PERE Predictions 2019: Allianz to be ‘selective’ about Australian office

Record prime office yields in Sydney and Melbourne is making the sector relatively unappealing for foreign investors like the German insurer.

Allianz Real Estate, the real estate investment manager of the German insurer, will continue to opt for investing in other property sectors besides office in Australia, on the back of record yields in key markets.

Talking to PERE about the firm’s investment plans for 2019, Rushabh Desai, Allianz Real Estate’s Asia-Pacific chief executive, said it will stick to logistics and student housing in the country. The firm, for instance, has not made any office investment in Australia this year.

“[I] don’t expect us to allocate a lot of capital in Australian office sector,” he said.

Elsewhere in Asia-Pacific, Allianz Real Estate would continue to pursue potential investments in the office sector in Shanghai, Beijing, Singapore and India.

Desai explained that the firm continues to be “fairly selective” about the sector in Australia. In fact, he pointed out how the investor made a divestment this year when it sold its stake in 2 Market Place in Sydney, a 24-level Grade A office building, for an undisclosed sum.

“[The] office sector in Australia was always attractive because of the yield arbitrage it had vis-a-vis other markets in the world. That arbitrage has narrowed significantly,” he explained. “Prime office yields in Sydney and Melbourne are between 4.5 and 4.75 percent.”

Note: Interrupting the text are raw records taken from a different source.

O 1.483 6.343 -8.996
O 8.551 8.715 -9.01
O 9.02 1.48 -8.708
O 1.024 3.513 -8.724
O 6.038 6.504 -8.716
O 3.986 8.548 -8.702
O 6.345 1.03 -8.556
O 3.692 3.983 -8.563
O 8.714 6.045 -8.538
O 1.313 9.027 -8.532
Sc 5.033 2.525 -7.851
Sc 0.003 7.524 -7.829
Sc 7.828 0.004 -7.53
Sc 2.214 5.019 -7.528
Sc 7.221 5.018 -7.524
Sc 2.811 10.023 -7.53
Sc 0 2.513 -7.213
Sc 5.02 7.521 -7.22
O 8.711 3.985 -6.497
O 3.699 6.039 -6.498
O 6.334 9.014 -6.5
O 1.339 1.041 -6.421
O 4.019 1.486 -6.369
O 6.034 3.538 -6.343
O 1.023 6.51 -6.334
O 9.018 8.558 -6.327
O 1.496 3.71 -6.057
O 8.548 1.312 -6.035
O 6.514 6.347 -6.044
O 3.521 8.709 -6.043
Sc 2.593 2.242 -5.113
Sc 7.514 2.802 -5.023
Y 0.006 5.015 -5.017
Y 5.037 5.036 -5.008
Sc 2.509 7.218 -5.021
Sc 7.516 7.832 -5.013
Y 5.001 10.018 -5.014
Y 10.012 10.003 -5.033
O 6.464 1.321 -3.993
O 3.543 3.71 -4.011
O 8.542 6.33 -3.991
O 1.481 8.747 -3.985
O 9.045 3.476 -3.709
O 3.991 6.512 -3.692
O 6.038 8.544 -3.696
O 3.581 1.043 -3.586
O 6.351 3.982 -3.529
O 1.32 6.057 -3.535
O 8.712 9.016 -3.523
Sc 4.998 2.51 -2.826
Sc 10.024 7.518 -2.806
Sc 7.205 0.004 -2.508
Sc 2.809 5.025 -2.513
Sc 7.826 5.03 -2.507
Sc 2.25 9.938 -2.464
Sc 5.035 7.509 -2.2
Sc 9.961 2.552 -2.144
O 8.686 1.029 -1.469
O 1.304 4.002 -1.493
O 6.343 6.031 -1.493
O 3.719 8.996 -1.48
O 6.017 1.487 -1.325
O 3.979 3.537 -1.338
O 9.006 6.499 -1.318
O 1.043 8.518 -1.302
O 1.455 1.325 -1.158
O 8.558 3.686 -1.032
O 3.533 6.336 -1.022
O 6.506 8.707 -1.026
Sc 2.504 2.809 -0.027
Y 5.017 5.012 -0.005
Y 0.003 10.03 -0.012

One Y vacancy (O48Sc24Y7, charge -3), relaxed in r2SCAN:
79
Lattice="0 0 -10.0317 0 10.0317 0 10.0317 0 0" pbc="T T T"
Sc 7.556 7.246 -10.017
Sc 2.421 7.901 -10.012
O 3.543 1.333 -9.002
O 6.495 3.676 -9.02
O 1.487 6.324 -9.033
O 8.453 8.644 -8.933
O 1.034 3.546 -8.703
O 6.043 6.487 -8.709
O 4.041 8.558 -8.706
O 8.933 1.582 -8.647
O 8.706 5.995 -8.558
O 6.323 1.001 -8.548
O 3.711 4.008 -8.527
O 1.39 8.933 -8.453
Sc 10.013 7.615 -7.9
Sc 5.027 2.5 -7.847
Sc 7.9 0.023 -7.616
Sc 2.786 10.018 -7.556
Sc 2.189 5.027 -7.536
Sc 7.222 4.993 -7.548
Sc 10.015 2.48 -7.25
Sc 5.041 7.546 -7.222
O 1.333 1.035 -6.491
O 8.708 3.992 -6.488
O 3.701 6.045 -6.507
O 6.358 9.02 -6.499
O 1.014 6.498 -6.358
O 4.006 1.507 -6.324
O 6.044 3.527 -6.333
O 9.032 8.547 -6.324
O 8.559 1.33 -5.998
O 1.507 3.712 -6.028
O 6.508 6.332 -6.046
O 3.548 8.71 -6.043
Y 0.003 0.002 -5.02
Y 5.017 0.002 -5.018
Sc 2.499 2.19 -5.008
Sc 7.546 2.813 -4.995
Y 0 5.016 -5.018
Y 5.017 5.018 -5.019
Sc 2.489 7.224 -5.043
Sc 7.534 7.845 -5.029
O 6.486 1.327 -3.993
O 3.528 3.703 -3.991
O 8.528 6.324 -4.009
O 1.475 8.706 -4.038
O 1.001 1.49 -3.712
O 9.019 3.537 -3.677
O 3.989 6.508 -3.704
O 6.027 8.527 -3.713
O 1.326 6.043 -3.55
O 3.676 1.015 -3.539
O 6.331 3.989 -3.53
O 8.701 9.003 -3.548
Sc 4.992 2.488 -2.813
Sc 0.017 7.556 -2.79
Sc 7.246 0.018 -2.481
Sc 2.812 5.042 -2.491
Sc 7.844 5.008 -2.502
Sc 2.135 10.011 -2.42
Sc 5.009 7.536 -2.191
Sc 0.023 2.422 -2.135
O 8.643 1.104 -1.585
O 1.329 4.042 -1.478
O 6.322 6.028 -1.511
O 3.711 9.032 -1.488
O 1.102 8.451 -1.391
O 5.996 1.477 -1.33
O 3.991 3.549 -1.326
O 9 6.489 -1.335
O 1.581 1.389 -1.105
O 8.545 3.713 -1.004
O 3.538 6.359 -1.016
O 6.491 8.701 -1.034
Y 5.016 0.003 -0.003
Sc 7.616 2.136 -0.024
Sc 2.477 2.786 -0.021
Y -0.001 5.016 -0.002
Y 5.018 5.017 -0.002

One Y vacancy (O48Sc24Y7, charge -2, atomic moments summing to 0.8 μB), relaxed in r2SCAN:
79
Lattice="0 0 -10.0317 0 10.0317 0 10.0317 0 0" pbc="T T T"
Sc 7.547 7.238 -10.03
Sc 2.438 7.888 -10.02
O 3.543 1.334 -9.005
O 6.497 3.678 -9.019
O 1.488 6.328 -9.03
O 8.464 8.644 -8.933
O 1.032 3.546 -8.703
O 6.043 6.495 -8.714
O 4.027 8.559 -8.707
O 8.932 1.573 -8.644
O 8.706 6.006 -8.56
O 6.327 1.006 -8.548
O 3.708 4.005 -8.529
O 1.391 8.935 -8.465
Sc 10.018 7.597 -7.889
Sc 5.026 2.507 -7.841
Sc 7.886 0.017 -7.599
Sc 2.194 5.028 -7.53
Sc 7.218 4.996 -7.543
Sc 2.798 10.031 -7.545
Sc 10.029 2.491 -7.237
Sc 5.039 7.541 -7.221
O 1.333 1.033 -6.49
O 8.71 3.993 -6.495
O 3.701 6.048 -6.505
O 6.355 9.018 -6.5
O 1.016 6.499 -6.356
O 4.004 1.508 -6.326
O 6.048 3.53 -6.334
O 9.029 8.547 -6.329
O 8.56 1.329 -6.012
O 1.507 3.71 -6.03
O 6.505 6.333 -6.048
O 3.541 8.712 -6.042
Y 0.002 0.003 -5.017
Y 5.017 0.003 -5.019
Sc 2.506 2.196 -5.008
Sc 7.541 2.814 -4.998
Y 0.002 5.016 -5.019
Y 5.016 5.016 -5.02
Sc 2.493 7.219 -5.04
Sc 7.529 7.84 -5.029
O 6.494 1.323 -3.993
O 3.53 3.703 -3.987
O 8.529 6.326 -4.007
O 1.475 8.706 -4.027
O 1.006 1.491 -3.707
O 9.017 3.536 -3.681
O 3.987 6.504 -3.702
O 6.03 8.528 -3.711
O 3.678 1.016 -3.537
O 6.333 3.988 -3.532
O 1.321 6.042 -3.542
O 8.701 9.003 -3.547
Sc 4.995 2.493 -2.818
Sc 0.006 7.547 -2.798
Sc 7.239 0.007 -2.491
Sc 2.813 5.039 -2.495
Sc 7.841 5.007 -2.507
Sc 2.145 10.017 -2.439
Sc 5.007 7.53 -2.195
Sc 0.014 2.438 -2.149
O 8.644 1.102 -1.572
O 1.327 4.026 -1.477
O 6.326 6.03 -1.509
O 3.706 9.03 -1.49
O 1.102 8.464 -1.392
O 6.007 1.476 -1.331
O 3.991 3.541 -1.324
O 9.002 6.49 -1.335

“I know there is some rental growth still being seen in Sydney and Melbourne, if you get the right location. But with the going-in yield narrowing significantly, we are fairly selective,” he added. “We are a principal investor. We stop investing if we feel we are not getting an attractive risk premium.”

Indeed, Allianz Real Estate’s view on Australia reflects the broader sentiment of the foreign investor community. As real estate services firm Savills pointed out in its Q3 2018 research report, foreign investor activity has “slowed down from the highs seen at the start of the property boom” due to lack of prime assets for sale in Sydney’s central business district, high capital values and record low yields. Average Grade A yields in the Sydney CBD, for instance, are estimated to have dropped 40 basis points in the 12 months ending September 2018, while average Grade B office yields fell 25 basis points.

Savills predicts the tightening to continue in 2018 as well as throughout 2019. Meanwhile, average capital values for Grade A assets in the same district increased 6.8 percent during the same period, breaking the $20,000 per square meter mark for the first time, the report noted.

As a result, in the 12 months to September 2018, foreign investors accounted for only 37 percent of all buyers in Sydney CBD, Savills noted, while an increased activity was recorded from domestic funds and trusts. Domestic buyers ended up accounting for 45 percent of all the buyers during the same period.